Bloomberg News

Mexican Tomato Growers Make Proposal to Salvage U.S. Pact

October 19, 2012

Mexican tomato growers yesterday made what they say is an unprecedented proposal to the U.S. Commerce Department to salvage a 16-year-old pricing agreement for exports to the U.S.

The proposal would extend the current accord to cover 100 percent of Mexican tomatoes instead of the current 85 percent, Martin Ley, a representative for the growers from Mexico, said in an interview after meeting with Commerce Department officials yesterday in Washington. His group is also offering to add 18 percent to 25 percent to the floor price, depending on the type of tomato.

“We have presented a very comprehensive proposal,” Ley said in a phone interview.
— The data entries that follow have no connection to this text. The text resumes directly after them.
VZn in P4/mmm by r2SCAN meta-GGA => unscreened Drude plasma energy 3.65 eV, minimum Drude plasma frequency over polarization directions 3.43 eV, lowest plasmon frequency 15.72 eV, solar absorptance αs (opaque) 49 %, luminous transmittance of a 10 nm thick film 16 %, spectral width of the hyperbolic regime 0.00 eV
As1 Sc6 Se5 in C2/m by r2SCAN meta-GGA => unscreened Drude plasma energy 3.69 eV, minimum Drude plasma frequency over polarization directions 3.12 eV, lowest plasmon frequency 10.67 eV, plasmonic figure of merit −ε′/ε″ at 633 nm 0.56, solar absorptance αs (opaque) 46 %, luminous transmittance of a 10 nm thick film 80 %
Cu1 Ga1 In1 in P4_2/mmc by r2SCAN meta-GGA => unscreened Drude plasma energy 8.50 eV, minimum Drude plasma frequency over polarization directions 8.36 eV, lowest plasmon frequency 12.96 eV, plasmonic figure of merit −ε′/ε″ at 633 nm 0.61, solar absorptance αs (opaque) 21 %, luminous transmittance of a 10 nm thick film 14 %
Sr2AgGa4Sn3 in P-4m2 by r2SCAN meta-GGA => unscreened Drude plasma energy 4.03 eV, minimum Drude plasma frequency over polarization directions 1.31 eV, lowest plasmon frequency 12.26 eV, plasmonic figure of merit −ε′/ε″ at 633 nm 0.18, solar absorptance αs (opaque) 38 %, luminous transmittance of a 10 nm thick film 21 %
La1 Sc2 Se4 Y1 in P2/m by r2SCAN meta-GGA => unscreened Drude plasma energy 5.19 eV, minimum Drude plasma frequency over polarization directions 5.02 eV, lowest plasmon frequency 16.58 eV, plasmonic figure of merit −ε′/ε″ at 633 nm 1.1, solar absorptance αs (opaque) 39 %, luminous transmittance of a 10 nm thick film 75 %
C4 La3 Ni1 in C2/m by r2SCAN meta-GGA => unscreened Drude plasma energy 3.22 eV, minimum Drude plasma frequency over polarization directions 2.69 eV, lowest plasmon frequency 13.12 eV, plasmonic figure of merit −ε′/ε″ at 633 nm 0.46, solar absorptance αs (opaque) 47 %, luminous transmittance of a 10 nm thick film 48 %
TiTaSn in I4/mmm by r2SCAN meta-GGA => unscreened Drude plasma energy 3.08 eV, lowest plasmon frequency 18.10 eV, solar absorptance αs (opaque) 45 %, luminous transmittance of a 10 nm thick film 28 %, spectral width of the hyperbolic regime 0.00 eV, mean ε2 over 800–2500 nm (interband only, no Drude term) 41
B1 Mg2 in R-3m by r2SCAN meta-GGA => unscreened Drude plasma energy 5.98 eV, minimum Drude plasma frequency over polarization directions 5.23 eV, lowest plasmon frequency 5.19 eV, plasmonic figure of merit −ε′/ε″ at 633 nm 1.0, solar absorptance αs (opaque) 18 %, luminous transmittance of a 10 nm thick film 22 %
Sc6IrPd5 in Cmmm by r2SCAN meta-GGA => unscreened Drude plasma energy 5.61 eV, minimum Drude plasma frequency over polarization directions 5.44 eV, lowest plasmon frequency 10.93 eV, plasmonic figure of merit −ε′/ε″ at 633 nm 0.70, solar absorptance αs (opaque) 38 %, luminous transmittance of a 10 nm thick film 54 %
P1 Sb2 Sc4 Se1 in P2/m by r2SCAN meta-GGA => unscreened Drude plasma energy 3.53 eV, minimum Drude plasma frequency over polarization directions 3.34 eV, lowest plasmon frequency 16.71 eV, solar absorptance αs (opaque) 59 %, luminous transmittance of a 10 nm thick film 37 %, spectral width of the hyperbolic regime 0.00 eV
ScMoNi6 in Pmm2 by r2SCAN meta-GGA => unscreened Drude plasma energy 3.08 eV, minimum Drude plasma frequency over polarization directions 2.94 eV, lowest plasmon frequency 9.76 eV, plasmonic figure of merit −ε′/ε″ at 633 nm 0.11, solar absorptance αs (opaque) 37 %, luminous transmittance of a 10 nm thick film 15 %
Sc2 Te4 Y1 in C2/m by r2SCAN+rVV10 => unscreened Drude plasma energy 1.94 eV, minimum Drude plasma frequency over polarization directions 1.10 eV, lowest plasmon frequency 15.94 eV, solar absorptance αs (opaque) 70 %, luminous transmittance of a 10 nm thick film 50 %, spectral width of the hyperbolic regime 0.00 eV
Ba1 Ge1 P1 Pt3 in Cmcm by r2SCAN meta-GGA => unscreened Drude plasma energy 3.32 eV, minimum Drude plasma frequency over polarization directions 2.52 eV, lowest plasmon frequency 11.76 eV, solar absorptance αs (opaque) 53 %, luminous transmittance of a 10 nm thick film 30 %, spectral width of the hyperbolic regime 0.00 eV
Al13 Au9 Ba4 in P-6m2 by r2SCAN meta-GGA => unscreened Drude plasma energy 3.73 eV, minimum Drude plasma frequency over polarization directions 2.55 eV, lowest plasmon frequency 12.21 eV, plasmonic figure of merit −ε′/ε″ at 633 nm 0.57, solar absorptance αs (opaque) 36 %, luminous transmittance of a 10 nm thick film 32 %
Co2 Se1 in Cmcm by r2SCAN+rVV10 => unscreened Drude plasma energy 3.80 eV, minimum Drude plasma frequency over polarization directions 2.21 eV, lowest plasmon frequency 18.64 eV, plasmonic figure of merit −ε′/ε″ at 633 nm 0.12, solar absorptance αs (opaque) 45 %, luminous transmittance of a 10 nm thick film 25 %
Pd6ZnSb in P4/mmm by r2SCAN meta-GGA => unscreened Drude plasma energy 3.93 eV, minimum Drude plasma frequency over polarization directions 3.61 eV, plasmonic figure of merit −ε′/ε″ at 633 nm 0.31, solar absorptance αs (opaque) 36 %, luminous transmittance of a 10 nm thick film 19 %, spectral width of the hyperbolic regime 0.00 eV
Cu1 Pd1 Te4 in P2/m by r2SCAN+rVV10 => unscreened Drude plasma energy 4.60 eV, minimum Drude plasma frequency over polarization directions 2.95 eV, lowest plasmon frequency 16.62 eV, plasmonic figure of merit −ε′/ε″ at 633 nm 0.38, solar absorptance αs (opaque) 39 %, luminous transmittance of a 10 nm thick film 30 %
Cu1 Ge1 Sc1 in P-62m by r2SCAN meta-GGA => unscreened Drude plasma energy 1.83 eV, minimum Drude plasma frequency over polarization directions 1.46 eV, lowest plasmon frequency 16.03 eV, solar absorptance αs (opaque) 50 %, luminous transmittance of a 10 nm thick film 24 %, spectral width of the hyperbolic regime 0.00 eV
NbNiGa in P63/mmc by r2SCAN meta-GGA => unscreened Drude plasma energy 4.75 eV, minimum Drude plasma frequency over polarization directions 2.96 eV, lowest plasmon frequency 19.04 eV, solar absorptance αs (opaque) 42 %, luminous transmittance of a 10 nm thick film 22 %, spectral width of the hyperbolic regime 0.00 eV
Nb1 Pd5 Zn1 in P4/mmm by r2SCAN meta-GGA => unscreened Drude plasma energy 3.75 eV, minimum Drude plasma frequency over polarization directions 2.82 eV, lowest plasmon frequency 9.45 eV, solar absorptance αs (opaque) 42 %, luminous transmittance of a 10 nm thick film 10 %, spectral width of the hyperbolic regime 0.00 eV
TaNb2B2 in P4/mbm by r2SCAN meta-GGA => unscreened Drude plasma energy 4.66 eV, minimum Drude plasma frequency over polarization directions 4.17 eV, lowest plasmon frequency 22.36 eV, solar absorptance αs (opaque) 43 %, luminous transmittance of a 10 nm thick film 19 %, spectral width of the hyperbolic regime 0.00 eV
Ga2 In1 La2 in P4/mbm by r2SCAN meta-GGA => unscreened Drude plasma energy 2.71 eV, lowest plasmon frequency 12.38 eV, plasmonic figure of merit −ε′/ε″ at 633 nm 0.04, solar absorptance αs (opaque) 42 %, luminous transmittance of a 10 nm thick film 20 %, spectral width of the hyperbolic regime 0.00 eV
Ag3Te in Pm-3m by r2SCAN meta-GGA => unscreened Drude plasma energy 5.75 eV, lowest plasmon frequency 12.21 eV, threshold photon energy ħω_ib for interband absorption 0.85 eV, solar absorptance αs (opaque) 45 %, luminous transmittance of a 10 nm thick film 16 %, mean ε2 over 800–2500 nm (interband only, no Drude term) 2.9
Hf3 N8 Sc1 Zr3 in R-3m by r2SCAN meta-GGA => unscreened Drude plasma energy 5.42 eV, minimum Drude plasma frequency over polarization directions 5.36 eV, lowest plasmon frequency 14.64 eV, solar absorptance αs (opaque) 46 %, luminous transmittance of a 10 nm thick film 77 %, spectral width of the hyperbolic regime 0.00 eV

The offer to increase the floor price is “about six to eight times higher than the previous increases we’ve had under the agreement.”

Acting on a petition from U.S. producers led by Florida growers, the Commerce Department on Sept. 27 issued a preliminary decision to end the agreement, which has been in place since 1996. A final decision could come between mid- November and late May.

While U.S. producers say that doing away with the agreement will result in a free market, American importers and the Mexican farmers say it may trigger tariffs and ignite a trade war.

Mexican Challenge

Mexico is urging the Commerce Department to respond promptly to the growers’ proposal, Deputy Economy Minister Francisco de Rosenzweig said in an interview yesterday. The nation is working to diversify its tomato exports to countries such as Japan due to the “uncertainty” triggered by the U.S. decision, de Rosenzweig said.

The deputy minister said in a Sept. 27 interview that Mexico would consider retaliatory tariffs on $1.9 billion worth of U.S. exports if, after exhausting all legal appeals, the tomato agreement isn’t reinstated.

Arturo Sarukhan, Mexico’s ambassador to the U.S., said last month that the Commerce Department’s action “seems to be dictated by politics rather than policy” and that his nation was prepared to challenge the preliminary decision.

A higher price floor “won’t have an impact on the U.S. consumer, because the tomatoes we bring to the U.S. market already command a high price,” Ley said yesterday. Retail prices for the goods in the U.S. can vary from $1.20 a pound to $3.99 a pound during the course of the year, depending on the type of tomato, he said.

The Commerce Department declined to comment yesterday on the Mexican proposal.

Reggie Brown, executive director of the Florida Tomato Exchange, a growers group, said politics has nothing to do with the request to end the agreement.

“It’s about simple economics and fair trade,” he said. The goal of the U.S. growers remains “the restoration of fair terms of competition in the tomato trade,” Brown said.

Mexico exported $2.1 billion worth of tomatoes last year, 93 percent to the U.S., the nation’s Agriculture Ministry said in a Sept. 6 statement.